The first of Juni 2022, the Netherlands will have a new law that makes it mandatory for every home to have a smoke detector on every level of that house. I have nothing against smoke detectors. We have them at home and I know that they work. I’m not even that much against making safety features mandatory. What I do mind very much, is selling us this stipulation under a cloak of fear and dread when it is perfectly clear that the “life saving” aspect of smoke detectors is statistically insignificant.
Government and safety institutions tout the mandatory use of smoke detectors as a great method to save lives. Well, how many lives you asked? They say as much as 13 to 22! A day you might gasp? No.. no, a year. 13 to 22 lives saved a year if everybody has some detectors on every level of their home and uses them correctly! Surely that can’t be a solid reason to make them mandatory?
Well, it isn’t of course. The argument is emotional and not rational. It also is a easy law to make because 100% of the cost will be covered by the people. Of course smoke detectors are not that expensive, but lets just break the numbers down for a minute. We have 8 million homes with, on average, 2 levels. A cheap smoke detector could cost about 20 euro’s. The longest lasting detectors last 10 years and should be replaced after that period. So that means that society ponies up 8000000 * 40 euro’s every ten years to save 13 to 22 lives a year. Lets make it a nice 25 lives saved or 250 in those 10 years. This would mean than the cost of a single live saved would be in the range of 13 million euros!

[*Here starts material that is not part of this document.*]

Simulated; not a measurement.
{"formula": "Zr4InAsN2", "space_group": "P-6m2", "property": "optical response and colour of a metal", "method": {"name": "r²SCAN", "program": "dft", "known_error": "In our tests on 21 metals, its reflectance near 633 nm missed the measured one by 4 percentage points in the median, but by 19 to 28 in copper, TiN and AuAl₂, and in an earlier test by 38 in VN."}, "notes": ["The spectrum is that of independent particles, without local fields or spin–orbit coupling. The free electrons' damping isn't calculated, but taken as 0.1 eV. The transitions between bands are smeared by 0.1 eV, and their lifetimes, which would smooth peaks and dips, are left out.", "A reflectance is a flat surface's at normal incidence, and the colour is that of its mirror reflection in daylight. They and ε are means over polarisations. The film is free-standing and has that mean ε, and the sunlight is AM1.5G. The sphere is far smaller than the wavelength, and a value for a range is a mean over photon energy. The dip is the lowest clear local minimum from 390 to 750 nm, and its place is only rough.", "The lowest plasmon is taken as the first energy at which ε₁ rises through zero with an ε₂ under 2, or under 5 if that zero is sharp. The strongest peak of energy loss can lie far higher. Over 8 eV ε₁ often grazes zero, so the plasmon can be many eV wide, and another zero could have counted. Its energy hasn't been tested against measurement."], "values": {"unscreened_plasma_energy_of_free_electrons_eV": 3.09, "least_unscreened_plasma_energy_over_polarisations_eV": 2.72, "polarisation_of_plasmon_and_onset": "across c", "lowest_plasmon_eV": 15.19, "interband_onset_eV": null, "reflectance_percent": {"450 nm": 54, "550 nm": 52, "633 nm": 54, "650 nm": 54}, "permittivity_at_633_nm": {"ε1": 1.1, "ε2": 21}, "dip_in_reflectance": {"wavelength_nm": 490, "reflectance_percent": 49}, "interband_ε2": {"0.5 eV": 52, "0.75 eV": 41, "1 eV": 34, "1.25 eV": 28, "1.5 eV": 24, "2 eV": 21, "3 eV": 13, "5 eV": 7.5}, "colour_CIELAB": {"L*": 77, "a*": 3, "b*": 0, "C*": 3}, "sunlight_absorbed_by_an_opaque_piece_percent": 44, "daylight_through_a_10_nm_film_percent": 24, "width_of_hyperbolic_range_eV": 0.0, "absorption_of_a_small_sphere_in_water_um2_per_um3": {"400 to 700 nm": 15, "700 to 1350 nm": 5.1}, "mean_interband_ε2_from_800_to_2500_nm": 34}, "structure": {"cell": {"a": 3.377, "c": 13.547}, "sites": [["Zr", "2g", 0, 0, 0.3608], ["Zr", "2h", "1/3", "2/3", 0.1808], ["In", "1a", 0, 0, 0], ["As", "1d", "1/3", "2/3", 0.5], ["N", "2i", "2/3", "1/3", 0.2684]], "relaxed_in": "r²SCAN", "starting_structure": "a calculated one from the Open Quantum Materials Database"}, "ground_state": {"method": "r²SCAN", "program": "dft", "energy_above_hull_meV_per_atom": 68, "magnetic_order": "none"}, "notes_on_the_results": {"notes": ["The free electrons' plasma energy is 3.09 eV (3.3 across c and 2.7 along c). The plasmon is given for light polarised across c, where the crystal conducts best. That polarisation's ε₁ first rises through zero at 0.92 eV, but with an ε₂ of 37 that is too damped to count as a plasmon. The lowest zero that is sharp, or has little loss, is the plasmon at 15.19 eV.", "For light polarised across c, the ε₂ of the transitions between bands is already over 1 at 0.3 eV, the lowest energy that is looked at, so no onset is given. A clear window, in which it stays under 1 just above the plasmon, is looked for only where the plasmon lies under 5 eV.", "At 633 nm, by axis, ε is −2.2 + 22i across c and 7.7 + 20i along c. Depending on the polarisation, it reflects 57% across c and 49% along c, a contrast of 7 points by the unrounded values.", "The absorption of a small sphere of it in water has no strong, clear peak between 0.5 and 5 eV, but rises to 56 μm² per μm³ by 5 eV. The sphere's plasmon needs ε₁ near −3.5 and a small ε₂.", "From 2.70 eV to 3.33 eV, ε₁ is negative for one polarisation and positive for another, and that is the widest of several such stretches. But to count as hyperbolic it has to be larger in size than ε₂ in both, and no such range is 0.05 eV wide. Within that stretch it comes nearest at 3.04 eV, where ε is −3.8 + 11i across c and 1.7 + 16i along c."]}, "run_times": {"this_property": ["r²SCAN single point with independent-particle optics (8 atoms, 676 k-points, 106 bands, k·p interpolation between the k-points): 80 s on 4 vCPUs (AMD EPYC)."]}}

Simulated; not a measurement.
{"formula": "Ba5H4S2", "space_group": "R-3m", "property": "orbital make-up of the electronic states", "method": {"name": "r²SCAN+rVV10, with Löwdin's projections of the states", "program": "our DFT code", "known_error": "In our tests on 61 crystals, our DFT code and VASP agreed within 0.05 eV on a centre and 1 point on a share nine times in ten, but another choice of orbitals often changes a share by 10 to 60% of itself, and typically moves a centre by 0.1 eV, or by 0.3 for an early metal's d and 0.7 for a metal's p."}, "notes": ["Our DFT code projects the states on free atoms' orbitals, made orthogonal by Löwdin's method, and our own script averages over energy, so counts and shares are approximate.", "A shell's centre is the mean energy of the middle 80% of its filled states, over all its element's atoms, and its marks are the means around their 10% and 90% points. Its count includes its share of the bonds, so a formally empty shell has one too.", "Energies are from the Fermi level, and states are counted down to −12 eV, or −17 for Ba 5p and S 3p. A shell may have gaps between its marks, so its centre is a mean and needn't be a level. Weight in a distant band can pull a mark far out, and the centre too.", "Densities of states are of both spins, and are converged to about 5%, except beside narrow peaks and in dips. Those at the Fermi level are averaged over about 0.1 eV, so beside a steep edge they take in its tail.", "The rest of the states lies in shells that aren't named, such as most elements' outer s, or in no orbital, as between the atoms. Most metals' empty p shells aren't projected on, so their neighbours' counts and shares take in part of that weight.", "The empty d shell of Ba is projected on for the shares, and not for the counts.", "The d shell of Ba is wide enough to take in part of the neighbours' states, so its weight at the Fermi level can be too high.", "These states are calculated without spin–orbit coupling, which would split Ba 5p.", "The remaining notes are on the crystal's structure and ground state.", "r²SCAN+rVV10 can give a metal moments that are too large, or that the real one lacks, and can choose the wrong order."], "caution": "The crystal's structure or ground state is in some doubt; see the notes after the results.", "values": {"filled_shells": {"Ba 5p": {"electrons_per_atom": 6.0, "centre_eV": -13.97, "lower_mark_eV": -14.5, "upper_mark_eV": -13.3}, "H 1s": {"electrons_per_atom": 1.6, "centre_eV": -3.51, "lower_mark_eV": -4.1, "upper_mark_eV": -2.7}, "S 3p": {"electrons_per_atom": 5.5, "centre_eV": -2.96, "lower_mark_eV": -3.7, "upper_mark_eV": -2.6}}, "states_at_the_fermi_level_per_eV_per_atom": 0.36, "mean_states_per_eV_per_atom_in_ranges_from_the_fermi_level": {"−1.5 to 0 eV": 0.12, "−0.3 to 0 eV": 0.35, "0 to 0.3 eV": 0.17, "0 to 1.5 eV": 0.34}, "shares_at_the_fermi_level_percent": {"Ba 5d": 82, "H 1s": 2, "S 3p": 2, "the rest": 14}, "states_at_the_fermi_level_per_eV_per_atom_of_its_element": {"Ba 5d": 0.65, "H 1s": 0.024, "S 3p": 0.039}}, "structure": {"cell": {"a": 4.517, "c": 52.537}, "sites": [["Ba", "3a", 0, 0, 0], ["Ba", "6c", 0, 0, 0.1375], ["Ba", "6c", 0, 0, 0.2634], ["H", "6c", 0, 0, 0.0878], ["H", "6c", 0, 0, 0.1919], ["S", "6c", 0, 0, 0.3684]], "relaxed_in": "r²SCAN+rVV10", "starting_structure": "a calculated one from the Alexandria database"}, "ground_state": {"method": "r²SCAN+rVV10", "program": "our DFT code", "energy_above_hull_meV_per_atom": 56, "magnetic_order": "ferromagnetic", "kind_of_order_is_decided_in_this_method": false}, "notes_on_the_results": {"notes": ["Within 1.5 eV of the Fermi level the density of states, per eV and atom and averaged over about 0.1 eV, is highest (0.51) at +0.70 eV. Unaveraged, it is under 0.002, as in a gap or a very light band, from about −2.27 to −0.72 eV.", "The remaining notes are on the crystal's structure and ground state.", "The magnetic order is undecided, since a rougher run with opposed spins, which are slight within the atomic spheres, ended near or below parallel spins and wasn't followed up."]}, "run_times": {"this_property": ["Our DFT code, r²SCAN+rVV10 single point with density of states, 2 runs (11 atoms, 9×9×9 k-mesh, 17×17×17 k-mesh for the density of states, spin-polarised): 2.9 to 3.2 min each on 16 vCPUs (Intel Xeon).", "Of these, the runs added for the analysis of the shells (methods run: r²SCAN+rVV10) used 51 vCPU-minutes.", "Of these, the runs added for the analysis of the Fermi level (methods run: r²SCAN+rVV10) used 46 vCPU-minutes.", "A calculation may also rest on runs that weren't added for it."]}}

I know you can’t put a price on a human life, but surely if I have a serious illness, despite the fact that I’m insured, a 13 million euro treatment is most likely not going to happen!
This is all considering the detectors are operated and maintained correctly of course. This means that they will have to be placed preferably on the ceiling along the escape route. This mostly means hallways leading to stairs and front/back doors. The manufacturers generally advice to check the detector once a month to make sure it is still operational. This is a problem.
Assume every one of the 8 billion households do their due diligence and check their detectors every month. That would mean getting a ladder, climbing to the ceiling and operate the device over your head which will make it go off near your ears. This means 8 million * 24 trips up and down a ladder per year. On average, 10 or 11 people die a DAY from falling off of things in their own homes. Making our ageing population do an extra 192.000.000 trips up and down ladders to check if the detector that they will probably never need will certainly cause more deaths due to falling from the ladder due to being in an odd position while a siren is going off in your ear! It will literally kill more people than detectors can possibly save.
Clearly the argument that a smoke detector could save your life is by far not enough to mandate the use of them. It just makes no sense. The odds of a smoke detector doing its job and actually saving lives is statistically negligible. Why not promote them based on what they actually can do, namely minimizing damage because of early warning. That would make sense and the number show this is precisely where their value lies. Do not sell us a law we have to pay for with fear tactics and lies how these things are going to save us, because they rarely do!
You could make it that fire insurance requires less premium if you install detectors or you could subsidize them, but mandatory use that could potentially cause more death that it prevents is not the correct way.